Toyota Motor Corporation president Akio Toyoda also alluded to some big promises in the future for the road-car side in the team’s statement today, hopefully derived from their continued presence at Le Mans somehow:
Not only did we want to heighten environmental performance in terms of fuel efficiency and such, we also had a very strong desire to create hybrid cars that made drivers feel that driving is fun, and that made them want to keep at it and want to let the cars keep on going.
This year, I went to Le Mans for the first time and heard people cheering for Toyota. I also heard many people saying that they would like to see Toyota come out with a hybrid sports car like our cars in the race.

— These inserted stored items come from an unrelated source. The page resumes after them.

DFT results

compound, symmetry, case, observed, functional, remark, computed band-gap energy [eV]
monoclinic TaNb2AsO10, Pm, -, -, PBEsol, -, 0.19
orthorhombic PAsO4, Pnma, ε_biax = -2.4% in the (001) plane, -, PBE+D3(BJ), -, 4.64
YNi2B2C, I4/mmm, -2% uniaxial strain along [001], "unstrained YNi2B2C (I4/mmm): band gap 0 eV (a metal, no gap)", r²SCAN, -, 0.00
monoclinic InAl2N3, Cm, ε_biax = +1.2% in the (010) plane, -, PBE0@PBE, -, 3.24
ordered In0.5Ga0.5S, -, "free-standing 2D crystal, ε_biax = -0.5% in plane", -, HSE06, -, 3.21
YSi2, P6/mmm, on the lattice of YGa2, "unstrained YSi2 (phase not stated): band gap 0 eV (metallic, no gap)", revTPSS, -, 0.00
cubic NiPt, Pm-3m, -, "Pt0.5Ni0.5 (alloy, disordered fcc, Fm-3m): band gap 0 eV (a metal, no gap)", PW91, -, 0.00
Zn5SSe3Te, Imm2, "+1.6% biaxial strain in the (001) plane, other dimensions held", -, PBE, -, 0.88
triclinic Zr7As4O8, P-1, -, -, PBEsol, doubtful: the gap is so narrow that the bands may be crossed or inverted, 0.09
trigonal YInGa2O6, P-3m1, -, -, HSE06, -, 3.57
rhombohedral B4C3, R-3m, -, -, RPBE, -, 0.86
HfSSe, -, free-standing 2D crystal, -, HSE06+SOC, -, 1.42
monoclinic Au2PdInSn4, P2/m, -, -, WC, -, 0.00
trigonal ordered Ge0.375Si0.625, P3m1, -, -, PBE0, -, 1.85
GaAl3N4, P1, Cm order with 42% unlike pairs, "Al0.75Ga0.25N (alloy, wurtzite, P63mc): band gap 5.25 eV (film, 300 K, deep-UV photoluminescence)", HSE06, -, 4.91
HfNbO4, P-4m2, at 10 GPa, -, r²SCAN, -, 0.00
Calculated properties

HSE06 hybrid DFT predicts that GaAlN2 [P3m1] has a calculated E_g (direct) of 4.20 eV and a calculated band-gap energy (incl. SOC) of 4.19 eV.
HSE06 hybrid DFT gives Ba2SbBr [R-3m] a calculated E_g (direct) of 1.57 eV.
HSE06 hybrid DFT gives BaAg2GeTe4 [I222] a calculated E_g (direct) of 0.11 eV, a calculated band-gap energy (incl. SOC) of 0.24 eV, a density of 5.84 g/cm3 and a ΔE vs. competing phases of 8 meV per atom.
HSE06 hybrid DFT predicts that Bi2GeS4 [R3m] has a calculated E_g (direct) of 0.65 eV.
Measurements on RuGe (P213) find a band gap of 0.15 eV (B20 cubic, ceramic, electrical resistivity). HSE06 hybrid DFT gives B20 RuGe a calculated E_g (direct) of 0.71 eV and a calculated band-gap energy (incl. SOC) of 0.52 eV.
r²SCAN0 gives Sr2Si3O8 [P21/c] a calculated E_g (direct) of 7.44 eV, a density of 3.53 g/cm3 and a ΔE vs. competing phases of 22 meV per atom.
HSE06 hybrid DFT gives RbScO2 [R-3m] a calculated E_g (direct) of 5.32 eV and a calculated band-gap energy (incl. SOC) of 4.90 eV.
HSE06 hybrid DFT predicts that Lu2HgO4 [C2/m] has a calculated E_g (direct) of 3.60 eV and a calculated band-gap energy (incl. SOC) of 3.56 eV.
HSE06 hybrid DFT gives sodium tellurate(IV) (Na2TeO3) [P21/c] a calculated E_g (direct) of 4.60 eV, a calculated band-gap energy (incl. SOC) of 4.51 eV, a density of 4.18 g/cm3 and a ΔE vs. competing phases of -61 meV per atom.
HSE06 hybrid DFT gives Ca6ZrS8 [Fm-3m] a calculated E_g (direct) of 3.08 eV.
Measurements on Al2O3 (R-3c) find a band gap of 8.8 eV and a density of 3.99 g/cm³ (hexagonal, 298 K). r²SCANh predicts that alpha-aluminum(III) oxide has a calculated E_g (direct) of 8.17 eV, a density of 4.02 g/cm3 and a ΔE vs. competing phases of -336 meV per atom.
r²SCAN+U predicts that BeGa2O4 [Pnma] has a calculated E_g (direct) of 4.30 eV and a calculated band-gap energy (incl. SOC) of 4.30 eV.
HSE06 hybrid DFT gives Mg2Ga2Te5 [C2] a calculated E_g (direct) of 2.26 eV, a calculated band-gap energy (incl. SOC) of 2.01 eV, a density of 4.59 g/cm3 and a ΔE vs. competing phases of 24 meV per atom.
HSE06 hybrid DFT gives Ag2CdSnTe3S [Cm] a calculated E_g (direct) of 0.64 eV, a density of 5.68 g/cm3 and a ΔE vs. competing phases of 23 meV per atom.
In the lab, In3AlP4 (alloy, P63mc) shows a band gap of 2.05 eV (nanostructure, 300 K, cathodoluminescence). HSE06 hybrid DFT predicts that In3AlP4 [I-42m] has a calculated E_g (direct) of 2.00 eV, a calculated band-gap energy (incl. SOC) of 1.97 eV, a density of 4.24 g/cm3 and a ΔE vs. competing phases of 5 meV per atom.
HSE06 hybrid DFT predicts that LiGeSbTe3 [P3m1] has a calculated E_g (direct) of 1.19 eV.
Simulation summary

* Fe2P-type Pt2Ge in P-62m, no. 189: PET-OMat-S (machine-learned potential) bulk modulus K 179 GPa
* FrAlGe in P4/nmm: r²SCAN a-axis length 4.342 Å, c-axis length 10.08 Å, ρ_calc 5.641 g cm⁻³, mean nearest-neighbor separation 2.958 Å, minimum nearest-neighbour distance 2.633 Å
* ordered GaP0.25As0.75 in P-4m2, no. 115, Ge dopant on a P site, site fraction 1/4: r²SCAN substitution energy E_sub 1.56 eV
* MnGaGe in I4/mmm, no. 139: PBEsol heat of formation -0.15 eV atom⁻¹
* Cu3Au-type Pt3Sn, Ca dopant on a Sn site, site fraction 1/8: r²SCAN substitution energy E_sub -1.11 eV
* LaAuSn in F-43m, no. 216, (110) facet, 4.9-Å-thick slab: PBEsol ionization energy 3.24 eV
* CrPdP, (10-10) slab, approx. thickness 11 Å, Mo instead of the outermost Cr: r²SCAN (remark: doubtful) N(E) within ~0.2 eV of EF 0.421 states/eV per atom, spin polarisation near the Fermi level 27.33 %, largest local magnetic moment (spin contribution) 3.409 μB
* Ca2MgRh4As3 in P-4m2, no. 115, Bi dopant on an As site (4-fold site), site fraction 1/12: rMS-RPBEl N(E) within ~0.4 eV of EF 0.440 states/eV per atom
* Pb2Ta15O32 in R-3, no. 148: HSE06 calculated VBM–CBM gap 0.00 eV
* RuNi5 in Pmmn, no. 59, (010) facet, 3.7-Å-thick slab: r²SCAN total magnetic moment per atom 1.05 μ_B/atom
* Sc2ZrAl6 in P6/mmm, no. 191: LDA N(E) within ~0.4 eV of EF 0.385 states/eV per atom
* BaPdGeSi2 in I4mm, (100) surface, 8.8 Å film: HSE06 (remark: doubtful) N(E) within ~0.2 eV of EF 0.301 states/eV per atom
Within DFT (PBE), a free-standing 2D crystal of WRe2S3Se3 (remark: doubtful) is found to have an ionization potential of 4.47 eV.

## Cs1 I5 Rb4 (space group #71)
DFT-LDA results
calculated E_gap: 3.57 eV

## In1 N1 V2 (space group #194)
RPA@r2SCAN results
remark: doubtful: it includes the strain energy of another functional's geometry
ΔHf: -0.63 eV atom⁻¹

## Cu1 La1 S1 Te1 (space group #166)
GGA-PBEsol results
V/N: 24.8 Å³/atom
experiment: Cu1 La1 S1 Te1 (P21/c): volume 23.46 Å³/atom (153 K, diffraction)

## Cd3 Mg1 S3 Se1 (space group #42)
MACE-MPA-0 (machine-learned potential) results
ΔHf: -0.70 eV atom⁻¹

## Al3 Fe1 Mn2 (space group #123), biaxially strained by +2% in the (001) plane
GGA-PBEsol results
strain along the (001) plane normal: -2.394 %

## Bi1 In1 Ti6 (space group #200)
PET-MAD-S 1.6 (machine-learned potential) results
compression modulus: 99 GPa

## Fe1 O6 Pb2 Zr1 (space group #225), cell parameters taken from TiFePb2O6
r²SCAN results
avg. NN distance rNN: 2.055 Å
average Zr-site bond length (6 nearest neighbors): 2.054 Å

## Co6 Ta1 V1 (space group #25)
OFR2 results
remark: doubtful: it includes the strain energy of another functional's geometry
ΔHf: -0.12 eV atom⁻¹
chalcopyrite silver aluminum sulfide | PBEsol | ΔH_f: -0.8 eV atom⁻¹
AgB2LiS4 (#82) | PBEsol (remark: without LO-TO splitting) | maximum zone-center phonon frequency (no LO-TO splitting): 671 cm⁻¹
D022 Ni3Ta, -2.4% biaxial strain parallel to (100) | HSE06 | average volume per atom: 12 A^3/atom; vs experimental value: unstrained Ni3Ta (I4/mmm): volume = 12.26 Å³/atom (diffraction)
Cl4Cs2InNa (#10) | TASK | hole eff. mass (directional harmonic avg.): 1.576 m_e
Mg4P6SSb12 (#217) | HSE06 | ΔH_f: 0.2 eV atom⁻¹
I2KTl (#160) | r2SCAN | ΔH_f: -1.3 eV atom⁻¹
Ag8Cu (#139) | r2SCAN+rVV10 | computed band gap: 0.0 eV
calcium orthostannate (#139) | HSE06 | D_calc: 4.540 g/cm³ | mean nearest-neighbor separation: 2.064 Å | a-axis length: 4.008 Å | unit cell dimension c: 11.97 Å | avg. NN distance at the Sn site (6 neighbors): 2.015 Å
Ba3Lu2O6 (I4/mmm) | MACE-MPA-0 (machine-learned potential) | ΔH_f: -3.2 eV atom⁻¹
ordered Cd0.75Hg0.25SbP (#160) | r2SCAN | ΔH_f: 0.2 eV atom⁻¹
NbIrSn (F-43m) | r2SCAN | electron effective mass m*: 0.25 m_e
ordered SnS0.125Se0.75Te0.125 (#65) | r2SCAN | ΔH_f: -0.4 eV atom⁻¹
HfInNbZn (#99) | HSE03 | elastic stiffness c13: 80.91 GPa | elastic stiffness c33: 187.0 GPa | elastic stiffness c44: 91.57 GPa | ν (Hill average): 0.288 | longitudinal sound velocity v_l (polycrystalline): 4.513 km/s | transverse elastic wave velocity in the polycrystal: 2.461 km/s
ordered As2Se1.5Te1.5 (#8), -2% biaxial strain parallel to (100) | M08-SO | computed band gap: 2.5 eV; vs experimental value: unstrained As2Se1.5Te1.5 (alloy, amorphous): optical gap = 0.94 eV (optical absorption edge)
O4Rb2SbTl (#44) | HSE06 | computed E_g^dir: 3.987 eV
Ca2In3Zn (#8) | AM05 | electronic density of states near the Fermi level (within about 0.2 eV): 0.380 states/eV per atom
TiSiO4 (Cmmm) | LDA (remark: without LO-TO splitting) | maximum zone-center phonon frequency (no LO-TO splitting): 868 cm⁻¹
Al2PtRu (#123) | PET-MAD-S 1.6 (machine-learned potential) (remark: without LO-TO splitting) | maximum zone-center phonon frequency (no LO-TO splitting): 338 cm⁻¹
GaBAs2 (R3m), at 2.5 GPa | r2SCAN+D3(BJ) | average volume per atom: 17 A^3/atom
Fe3GaPb2 (#191) | BEEF-vdW | electronic density of states near the Fermi level (within about 0.4 eV): 0.622 states/eV per atom | largest on-site spin moment: 2.260 μB
NbPdSi (#62) | MS1 (remark: doubtful: it includes the strain energy of another functional's geometry) | ΔH_f: -0.7 eV atom⁻¹
ordered Ga0.25In0.75As (#31) | LAK | computed E_g^dir: 0.724 eV; vs experimental value: Ga0.25In0.75As (alloy, F-43m): band gap = 0.57 eV (12 K, band-to-band photoluminescence peak)
KRb3Sr4Bi4 (I4mm), +3.6% biaxial strain in the (001) plane, other dimensions held | HSE06 (remark: without LO-TO splitting) | maximum zone-center phonon frequency (no LO-TO splitting): 134 cm⁻¹
BInIrNi2 (#123) | PET-OMat-S (machine-learned potential) | ΔH_f: -0.2 eV atom⁻¹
First-principles data

Formula, Symmetry, System, Theory, Remark, Result
amorphous SiO2 with 4.1 OH/nm², -, "reaction OH* + Hhfac → hfac* + H2O (Hhfac = hexafluoroacetylacetone (enol)), 1.45 nm² supercell, gas pressure 10 Pa", transition-state theory on r2SCAN+rVV10, not checked against measurements; one patch of a glass that a learned potential made; the slab has a lower form, "E_a for desorption of the gaseous product (Arrhenius, 250 °C) 0.27 eV; log10 of the pre-exponential of the product desorption step in s⁻¹ at 250 °C 14.9; log10 of the rate coefficient for desorption of the gaseous product in s⁻¹ at 250 °C 12.2"
an isolated pair of neutral K and Sb atoms, -, "lowest electronic state found, positive if the Sb end is positive", scalar-relativistic r2SCAN, -, dipole moment function μ(R) at R = 1.2 Å -6.27 D; dipole moment function μ(R) at R = 1.3 Å -6.37 D; dipole moment function μ(R) at R = 1.4 Å -6.38 D; dipole moment function μ(R) at R = 1.5 Å -6.37 D; dipole moment function μ(R) at R = 1.6 Å -6.37 D; dipole moment function μ(R) at R = 1.8 Å -6.42 D
aluminum nitride (AlN), P63mc, "ordered substitutional alloy with Ga occupying 1/4 of the Al sites, B4 parent lattice, cell formula Al3GaN4, cell symmetry P3m1, total charge 0, complete (0001) planes of Ga, [0001] tensile test under uniaxial stress conditions", r2SCAN, -, volume change at 15% tensile strain 12.2 %; volume change at 16.2% tensile strain 13.5 %; volume change at 17.5% tensile strain 15.0 %
rupture of the Ge–H bond in GeH(GeH3)2-H (a cluster representing germanium) on reaction with HF2⁻ in aqueous medium, -, "1 further explicit water, etchant at 1 mol/L, direct path with no adduct", ωB97M-V/C-PCM//B3LYP-D4, "this method missed its lab check; with so few waters the separated reactants lie too high, so the etchant seems too reactive", Gibbs free energy of association of the separated reactants into the reactant complex at 25 °C 40.3 kJ mol⁻¹; G(TS) − ΣG(isolated reactants) at 25 °C for Ge–F formation and Ge–H scission with H transfer 140.4 kJ mol⁻¹; free energy of the product complex with respect to the isolated reactants at 25 °C 23.4 kJ mol⁻¹
isolated slab with 5 metal-atom layers built from bulk P42/nmc Hf0.5Zr0.5O2 in the (101) orientation, -, "orientation given in the axes of a 3.6 × 3.6 × 5.2 Å cell, Hf planes alternating with Zr planes, 5 H2O per surface, in-plane cell area 45 Å²", r2SCAN+rVV10, not checked against measurements; some molecules are loosely bound and turn easily; sensitive to the arrangement of H, "magnitude of the vacuum-level step across the film 0.89 eV; ionisation energy change ΔIE from the bare film (bulk band-edge reference, two-face average) -1.82 eV"
gas-phase dissociative electron attachment e⁻ + Ti(NMe2)2 → Ti(NMe2) + NMe2⁻, -, -, PBE0-D3(BJ)//ωB97X-D3(BJ), not checked against measurements; a ground state's spin is unsure, "E_th (thermochemical, 0 K) 3.03 eV"
reaction Al(hfac)(CH3)2* → Al(hfac)(CH3)* + CH3* on Rh(111), -, hfac: hexafluoroacetylacetonate, rev-vdW-DF2, "the barrier may be far too high, as the path may not begin at the reactant's lowest pose; the path may not begin at the reactant's pose", TS Al···C distance (bond cleavage) 2.08 Å; TS imaginary mode frequency with a frozen slab (absolute value) 65 1/cm; net Bader charge of the adsorbate at the transition state -0.64 e; ZPE(TS) − ZPE(reactant state) 0.00 eV
"Ga and Gd co-doped wurtzite AlN (16.7% and 16.7% of cation sites, respectively)", -, "zero stress, one Al32Ga8Gd8N48 special quasirandom structure (SQS), single-domain", HSE06, the same calculation in r2SCAN+rVV10 missed its lab check, "piezoelectric tensor component d33 7.5 pm/V; piezoelectric tensor component d31 -3.3 pm/V; piezoelectric tensor component d15 -4.3 pm/V; effective piezoelectric coefficient d33,f of a clamped film along c 5.03 pm/V"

formula	space group	system	functional	remark	result
VFeF6	R-3	ε_biax = -2% in the (0001) plane	MACE-MPA-0 (machine-learned potential)	without LO-TO splitting	top optical phonon 514 cm-1
alpha-Bi	-	-	BEEF-vdW	-	density of states within about 0.2 eV of the Fermi level 0.108 states/eV per atom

formula & space group & case & functional & result \\
\hline
MoPt$_{2}$Ag & P4/mmm, no. 123 & (110) surface, film thickness 7.9 Å & DFT (r2SCAN) & density of states N(E) averaged over approximately E$_{F}$ ± 0.2 eV 0.674 states/eV per atom \\
Be5Zn5S8Te2 & Cm & - & RS-DDH & theoretical width of the largest electronic gap close to E$_{F}$ 2.125 eV; theoretical energy of the lowest unoccupied state relative to the highest occupied state 2.125 eV \\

## β-Si$_3$N$_4$, Pt interstitial defect, charge -1, spin 1/2, about C3h symmetry, nucleus: N with 3 Si at 1.72 to 1.76 Å, 2.93 Å from the atom with the most spin, mean of 6 alike
PBEsol on HSE06 geometries results
remark: this charge is never the stable one
¹⁴N Fermi contact hyperfine constant: 4.95 MHz
nitrogen-14 anisotropic hyperfine parameter (A∥ − a)/2: 1.50 MHz
¹⁴N quadrupole coupling constant e²qQ/h: -2.10 MHz
spin-up minus spin-down electron count in the atom's Voronoi cell: 0.033 electrons

## wurtzite GaN (P63mc), Co on Ga's site, charge 0, spin 2, about Cs symmetry, nucleus: N with 3 Ga at 1.94 to 1.95 Å and 1 Co at 1.96 Å, 1.96 Å from the atom with the most spin, mean of 3 alike
DD-PBE0 on HSE06 geometries results
¹⁴N Fermi contact hyperfine constant: 6.93 MHz
nitrogen-14 anisotropic hyperfine parameter (A∥ − a)/2: 1.58 MHz
¹⁴N quadrupole coupling constant e²qQ/h: -0.38 MHz
spin-up minus spin-down electron count in the atom's Voronoi cell: 0.197 electrons

## Si2N2O (Cmc21), vacancy of N next to interstitial H, charge -1, spin 1/2, about C1 symmetry, nucleus: N with 3 Si at 1.71 to 1.81 Å, 1.81 Å from the atom with the most spin
PBEsol on HSE06 geometries results
remark: this charge is never the stable one
¹⁴N Fermi contact hyperfine constant: 36.7 MHz
nitrogen-14 anisotropic hyperfine parameter (A∥ − a)/2: 2.13 MHz
¹⁴N quadrupole coupling constant e²qQ/h: -2.10 MHz
spin-up minus spin-down electron count in the atom's Voronoi cell: 0.059 electrons

## wurtzite AlN (P63mc), B on Al's site next to a vacancy of Al, charge 0, spin 3/2, about C1 symmetry, nucleus: N with 3 Al at 1.86 to 1.88 Å, 3.76 Å from the atom with the most spin
r2SCAN on HSE06 geometries results
remark: in a test radical the isotropic part was over 25% off the all-electron value
¹⁴N Fermi contact hyperfine constant: 15.8 MHz
nitrogen-14 anisotropic hyperfine parameter (A∥ − a)/2: 10.2 MHz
DFT results

DFT-r2SCAN run on MoCr3Al2C2 in P3m1 finished: density ρ = 5.951 g/cc, average nearest-neighbour interatomic distance = 2.149 Å, lattice parameter along the a axis = 2.875 Å, cell length c = 12.86 Å, mean distance d_avg of the 3 nearest atoms from the Mo site = 2.106 Å
DFT-r2SCAN run on CsK4LiBi2 in P3m1 finished: density ρ = 3.352 g/cc, average nearest-neighbour interatomic distance = 3.398 Å, lattice parameter along the a axis = 6.168 Å, cell length c = 10.74 Å, mean first-shell distance ⟨R⟩ for the K site = 3.838 Å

I, too, would like us to produce just such a car, and I think it would be one that would help make cars fun for the next 100 years.
We’re gonna need to see (and drive) the receipts for that. I know how much fun the instant torque from an electrified car can be, but most mass-market hybrids don’t let enough of that torque loose to have any fun. The Prius series is basically today’s Paseo—y’all keep calling it fun and the low horsepower and torque stats don’t support that claim.